INSTRUCTIONS FOR THE TASK:
The expected output is the complete listing, copied exactly.

MATERIAL PROVIDED:
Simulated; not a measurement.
{"formula": "C10H14MnN8O2", "space_group": "P-1", "property": "altermagnetism and spin splitting", "method": {"name": "r²SCAN+rVV10", "program": "dft", "known_error": "Its classing of a given order agreed with a second analysis for all 137 antiferromagnets in our tests, so it is as sure as the calculated order and structure."}, "notes": ["The remaining notes are on the crystal's structure and ground state.", "Without a U, the gap in r²SCAN+rVV10 of a compound with moments on an open d shell can be several times too narrow.", "r²SCAN+rVV10 can choose the wrong magnetic order, or give one to a crystal that really has none."], "values": {"is_altermagnet": false, "largest_spin_moment_within_a_sphere_μB": 4.19}, "structure": {"cell": {"a": 6.258, "b": 7.392, "c": 8.09, "alpha": 99.92, "beta": 104.8, "gamma": 103.12}, "sites": [["Mn", "1a", 0, 0, 0], ["C", "2i", 0.1485, 0.8062, 0.535], ["C", "2i", 0.2075, 0.634, 0.9068], ["C", "2i", 0.2476, 0.3314, 0.871], ["C", "2i", 0.423, 0.6853, 0.4059], ["C", "2i", 0.453, 0.1246, 0.2914], ["O", "2i", 0.2485, 0.1277, 0.2636], ["N", "2i", 0.1607, 0.771, 0.964], ["N", "2i", 0.2365, 0.1774, 0.8934], ["N", "2i", 0.2684, 0.4946, 0.8317], ["N", "2i", 0.3816, 0.7931, 0.5564], ["H", "2i", 0.0295, 0.6635, 0.5077], ["H", "2i", 0.0955, 0.8698, 0.4245], ["H", "2i", 0.1421, 0.8947, 0.6546], ["H", "2i", 0.3233, 0.5347, 0.3735], ["H", "2i", 0.3945, 0.3044, 0.5627], ["H", "2i", 0.3696, 0.7431, 0.2914], ["H", "2i", 0.5103, 0.0497, 0.1891]], "relaxed_in": "r²SCAN+rVV10", "starting_structure": "a measured one from the Crystallography Open Database"}, "ground_state": {"method": "r²SCAN+rVV10", "program": "dft", "energy_above_hull_meV_per_atom": 222, "magnetic_order": "antiferromagnetic"}, "notes_on_the_results": {"notes": ["In the calculated order, spins are parallel out to 6.26 Å, and opposed in all of the Mn–Mn pairs at 7.39 Å and in all at 8.09 Å. The real crystal's pattern can be another.", "It isn't an altermagnet, since a translation takes one spin's atoms to the other's, which makes the two spins' bands the same at every k-point. None of the orders that were searched is one.", "The remaining notes are on the crystal's structure and ground state.", "Its volume ends 7% smaller than in the measured structure from which it began. The calculation leaves out thermal and zero-point expansion."]}}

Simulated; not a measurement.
{"formula": "SrPtIn", "space_group": "Pnma", "property": "surface energy and work function", "of": {"face": "(0 0 1)", "termination": "In, with Pt at 0.47 Å beneath it as cut"}, "method": {"name": "r²SCAN on a slab", "program": "dft", "known_error": "In our r²SCAN tests, work functions were 0.2 eV too low on average and up to 0.7 (37 faces of 16 crystals), and five elements' mean surface energies within 21% of measurement; compounds' are untested."}, "notes": ["The surface stress is rough: in our test on one face of a metal, it went from 0.8 to 1.9 N/m with the mesh and the thickness.", "The slab is bare and stoichiometric. A learned potential (PET-OMat) chose its cut and starting positions, from which r²SCAN relaxed it. A reconstruction may have been missed, and no other thickness was tried.", "The values leave out spin–orbit coupling."], "values": {"surface_energy_J_per_m2": 0.96, "work_function_eV": 3.61, "tensile_surface_stress_averaged_over_directions_N_per_m": 0.4, "outer_atoms_move_out_from_slab_middle_A": {"In": -0.1}}, "structure": {"cell": {"a": 7.623, "b": 4.53, "c": 8.514}, "sites": [["Sr", "4c", 0.0304, 0.25, 0.1786], ["Pt", "4c", 0.2784, 0.25, 0.8795], ["In", "4c", 0.1463, 0.25, 0.5654]], "relaxed_in": "r²SCAN", "starting_structure": "a calculated one from the Materials Project", "slab": {"atoms": 24, "thickness_A": 17.0, "surface_cell": {"a": 4.53, "b": 7.62, "gamma": 90.0}}}, "ground_state": {"method": "r²SCAN", "program": "dft", "energy_above_hull_meV_per_atom": 0, "magnetic_order": "none"}, "notes_on_the_results": {"notes": ["The cut breaks 11.6 Pt–In (2.82 Å), 11.6 Sr–In (3.41 to 3.59 Å), 5.8 In–In (3.37 Å), 5.8 Sr–Pt (3.17 Å) and 5.8 Sr–Sr (3.82 Å) bonds per nm², for the two new faces together.", "Another cut of this face gives 0.91 J/m²."]}, "run_times": {"this_property": ["The learned potential PET-OMat, first guess at the structure, which DFT may not use (12 atoms): 9 s on 4 vCPUs (Intel Xeon).", "The learned potential PET-OMat, screening and relaxations of candidate slabs, 3 runs (at most 112 atoms): from 35 s (1 face) to 3.3 min (13 faces) on 16 vCPUs, summing to 4.6 min.", "r²SCAN relaxation in a fixed cell, 4 runs (24 atoms, cell with vacuum, 4 steps): from 35 s to 69 s (both of those: 40 k-points) on 16 vCPUs (AMD EPYC), summing to 3.0 min.", "r²SCAN single point, 7 runs: from 18 s (12 atoms, 756 k-points) to 84 s (24 atoms, 96 k-points, cell with vacuum) on 16 vCPUs (AMD EPYC), summing to 4.4 min.", "Together these used 3.2 vCPU-hours.", "These runs were for 4 cuts of its faces together."]}}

ANSWER TO THIS PROBLEM:
Simulated; not a measurement.
{"formula": "C10H14MnN8O2", "space_group": "P-1", "property": "altermagnetism and spin splitting", "method": {"name": "r²SCAN+rVV10", "program": "dft", "known_error": "Its classing of a given order agreed with a second analysis for all 137 antiferromagnets in our tests, so it is as sure as the calculated order and structure."}, "notes": ["The remaining notes are on the crystal's structure and ground state.", "Without a U, the gap in r²SCAN+rVV10 of a compound with moments on an open d shell can be several times too narrow.", "r²SCAN+rVV10 can choose the wrong magnetic order, or give one to a crystal that really has none."], "values": {"is_altermagnet": false, "largest_spin_moment_within_a_sphere_μB": 4.19}, "structure": {"cell": {"a": 6.258, "b": 7.392, "c": 8.09, "alpha": 99.92, "beta": 104.8, "gamma": 103.12}, "sites": [["Mn", "1a", 0, 0, 0], ["C", "2i", 0.1485, 0.8062, 0.535], ["C", "2i", 0.2075, 0.634, 0.9068], ["C", "2i", 0.2476, 0.3314, 0.871], ["C", "2i", 0.423, 0.6853, 0.4059], ["C", "2i", 0.453, 0.1246, 0.2914], ["O", "2i", 0.2485, 0.1277, 0.2636], ["N", "2i", 0.1607, 0.771, 0.964], ["N", "2i", 0.2365, 0.1774, 0.8934], ["N", "2i", 0.2684, 0.4946, 0.8317], ["N", "2i", 0.3816, 0.7931, 0.5564], ["H", "2i", 0.0295, 0.6635, 0.5077], ["H", "2i", 0.0955, 0.8698, 0.4245], ["H", "2i", 0.1421, 0.8947, 0.6546], ["H", "2i", 0.3233, 0.5347, 0.3735], ["H", "2i", 0.3945, 0.3044, 0.5627], ["H", "2i", 0.3696, 0.7431, 0.2914], ["H", "2i", 0.5103, 0.0497, 0.1891]], "relaxed_in": "r²SCAN+rVV10", "starting_structure": "a measured one from the Crystallography Open Database"}, "ground_state": {"method": "r²SCAN+rVV10", "program": "dft", "energy_above_hull_meV_per_atom": 222, "magnetic_order": "antiferromagnetic"}, "notes_on_the_results": {"notes": ["In the calculated order, spins are parallel out to 6.26 Å, and opposed in all of the Mn–Mn pairs at 7.39 Å and in all at 8.09 Å. The real crystal's pattern can be another.", "It isn't an altermagnet, since a translation takes one spin's atoms to the other's, which makes the two spins' bands the same at every k-point. None of the orders that were searched is one.", "The remaining notes are on the crystal's structure and ground state.", "Its volume ends 7% smaller than in the measured structure from which it began. The calculation leaves out thermal and zero-point expansion."]}}

Simulated; not a measurement.
{"formula": "SrPtIn", "space_group": "Pnma", "property": "surface energy and work function", "of": {"face": "(0 0 1)", "termination": "In, with Pt at 0.47 Å beneath it as cut"}, "method": {"name": "r²SCAN on a slab", "program": "dft", "known_error": "In our r²SCAN tests, work functions were 0.2 eV too low on average and up to 0.7 (37 faces of 16 crystals), and five elements' mean surface energies within 21% of measurement; compounds' are untested."}, "notes": ["The surface stress is rough: in our test on one face of a metal, it went from 0.8 to 1.9 N/m with the mesh and the thickness.", "The slab is bare and stoichiometric. A learned potential (PET-OMat) chose its cut and starting positions, from which r²SCAN relaxed it. A reconstruction may have been missed, and no other thickness was tried.", "The values leave out spin–orbit coupling."], "values": {"surface_energy_J_per_m2": 0.96, "work_function_eV": 3.61, "tensile_surface_stress_averaged_over_directions_N_per_m": 0.4, "outer_atoms_move_out_from_slab_middle_A": {"In": -0.1}}, "structure": {"cell": {"a": 7.623, "b": 4.53, "c": 8.514}, "sites": [["Sr", "4c", 0.0304, 0.25, 0.1786], ["Pt", "4c", 0.2784, 0.25, 0.8795], ["In", "4c", 0.1463, 0.25, 0.5654]], "relaxed_in": "r²SCAN", "starting_structure": "a calculated one from the Materials Project", "slab": {"atoms": 24, "thickness_A": 17.0, "surface_cell": {"a": 4.53, "b": 7.62, "gamma": 90.0}}}, "ground_state": {"method": "r²SCAN", "program": "dft", "energy_above_hull_meV_per_atom": 0, "magnetic_order": "none"}, "notes_on_the_results": {"notes": ["The cut breaks 11.6 Pt–In (2.82 Å), 11.6 Sr–In (3.41 to 3.59 Å), 5.8 In–In (3.37 Å), 5.8 Sr–Pt (3.17 Å) and 5.8 Sr–Sr (3.82 Å) bonds per nm², for the two new faces together.", "Another cut of this face gives 0.91 J/m²."]}, "run_times": {"this_property": ["The learned potential PET-OMat, first guess at the structure, which DFT may not use (12 atoms): 9 s on 4 vCPUs (Intel Xeon).", "The learned potential PET-OMat, screening and relaxations of candidate slabs, 3 runs (at most 112 atoms): from 35 s (1 face) to 3.3 min (13 faces) on 16 vCPUs, summing to 4.6 min.", "r²SCAN relaxation in a fixed cell, 4 runs (24 atoms, cell with vacuum, 4 steps): from 35 s to 69 s (both of those: 40 k-points) on 16 vCPUs (AMD EPYC), summing to 3.0 min.", "r²SCAN single point, 7 runs: from 18 s (12 atoms, 756 k-points) to 84 s (24 atoms, 96 k-points, cell with vacuum) on 16 vCPUs (AMD EPYC), summing to 4.4 min.", "Together these used 3.2 vCPU-hours.", "These runs were for 4 cuts of its faces together."]}}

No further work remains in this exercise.